◆ **Instructions for the task**
Lines that include the string "substituting" are the ones to copy from the entries below.
- - -
DFT results

Within r2SCAN+SOC, the (100) face of Nb$_3$Si$_2$ (P4/mbm) (6.7 Å thick film) (remark: doubtful: it includes the strain energy of another functional's geometry) is found to have a surface energy of 2.66 J/m².
Within DFT (PBEsol), the $\mathrm{Se_{O}}$ defect in ScGeO (P4/nmm) (1 of 8 replaced) is found to have a substitution energy of 6.43 eV.
ordered Cd$_{0.5}$Zn$_{0.5}$Se (R3m) was studied in r2SCAN meta-GGA, where its computed widest gap near the Fermi level equals 1.166 eV and its computed gap between filled and empty levels equals 1.166 eV. Experimentally, Cd0.5Zn0.5Se (alloy, F-43m) has a band gap of 2.1 eV (experimental value quoted from Adachi's 2009 compilation).
The $\mathrm{Ir_{Ru}}$ defect in CaRuO$_4$ (I4$_1$/amd) (1 of 8 replaced) was studied in r2SCAN+rVV10, where its net spin moment of the cell equals 1 μB and its largest spin moment on one atom equals 0.888 μB.
alpha-RuP4 (P21/c) was studied in evGW0@PBEsol, where its computed band gap equals 0.97 eV. In the lab, RuP4 (P21/c) shows a band gap of 0.38 eV (r, CdP4 type, powder, 300 to 500 K, thermal gap, twice the resistivity activation energy, resistivity vs temperature).
Within DFT (PBEsol), the neutral $\mathrm{Vac_{Te}}$ defect (next to 2 La and 4 Sr) in SrLa$_4$Te$_5$ (I4/mmm) (30-atom host supercell, chemical potentials taken from the elemental phases) is found to have a defect formation energy of 3.93 eV.
Within DFT (PBEsol), the (11-20) surface of Sc3S2 (R-3m) (7.1 Å film) is found to have a density of states within about 0.2 eV of the Fermi level of 0.933 states/eV per atom.
Ir substituting for Hf in HfS3 (P21/m) (12.5% Ir) was studied in r2SCAN+D3(BJ), where its net spin moment of the cell equals 1 μB and its largest spin moment on one atom equals 0.296 μB.
Within GAM, the neutral $\mathrm{Pt_{i}}$ defect in ZrPt$_5$Zn$_4$ (P4/mmm) (40-atom host supercell, chemical potentials taken from the elemental phases) (remark: doubtful: it includes the strain energy of another functional's geometry) is found to have a defect formation energy of 6.40 eV.
The (100) face of Mn$_2$Pd$_6$Ag (C2/m) (8.2 Å thick film) was studied in HSE03 (remark: not the ground state; doubtful: it includes the strain energy of another functional's geometry), where its surface energy equals 1.57 J/m².
Mg$_6$S$_5$Se (R3) was studied in DFT (PBEsol), where its computed band gap equals 3.09 eV.
Within r2SCAN+rVV10, Ta substituting for Mo (site 1 of 2) in α-NiMoO4 (C2/m) (1 in 4) is found to have a net spin moment of the cell of 7 μB and a largest spin moment on one atom of 1.637 μB.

compound & method & spin contribution to the Cr magnetic moment [μ_B] \\
\hline
uvarovite (Ca$_{3}$Cr$_{2}$O$_{12}$Si$_{3}$) & r2SCAN+rVV10 & 2.43 \\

DFT results

When Gd3SbO3 (space group C2/m) is calculated with DFT-r2SCAN, the mass per unit volume is 7.89 g/cm^3, the energy above the convex hull of competing phases is 13 meV per atom and the cohesive energy is 6.34 eV per atom.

First-principles data

| Crystal | Case | Theory | Remark | Result |
|---|---|---|---|---|
| interstitial-type O defect near the boundary of non-crystalline HfO2 on non-crystalline In3GaZn2O8 | 1.8 Å into the amorphous In3GaZn2O8 from interface 1, bonded to 1 Hf + 1 In + 1 O at charge +2, bonded to 2 Hf + 1 Zn at charge -2 | HSE06 | one site in one model; a metastable level; its depth differs with its charge; this method missed its lab check; includes rebonding | Franck–Condon (vertical) transition level from charge -1 to -2, above Ev of a-In3GaZn2O8 2.81 eV; Franck-Condon relaxation energy in charge state -2 after the vertical transition from -1 1.58 eV; ΔQ (-1/-2) 14.8 amu^½ Å |
| oxygen vacancy near the a-Al2O3/a-In3GaZn2O8 interface | 0.1 Å into the amorphous In3GaZn2O8 from interface 1, at a site bonded to 1 Al + 1 Ga + 1 In | HSE06 | one site in one model; one charge is only metastable; a lower structure may be missing; this method missed its lab check; includes rebonding | Franck–Condon (vertical) transition level from charge +1 to +2, above Ev of a-In3GaZn2O8 1.15 eV; Franck-Condon relaxation energy in charge state +2 after the vertical transition from +1 2.49 eV; ΔQ (+2/+1) 18.9 amu^½ Å |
- - -
◆ **Answer space**
Ir substituting for Hf in HfS3 (P21/m) (12.5% Ir) was studied in r2SCAN+D3(BJ), where its net spin moment of the cell equals 1 μB and its largest spin moment on one atom equals 0.296 μB.
Within r2SCAN+rVV10, Ta substituting for Mo (site 1 of 2) in α-NiMoO4 (C2/m) (1 in 4) is found to have a net spin moment of the cell of 7 μB and a largest spin moment on one atom of 1.637 μB.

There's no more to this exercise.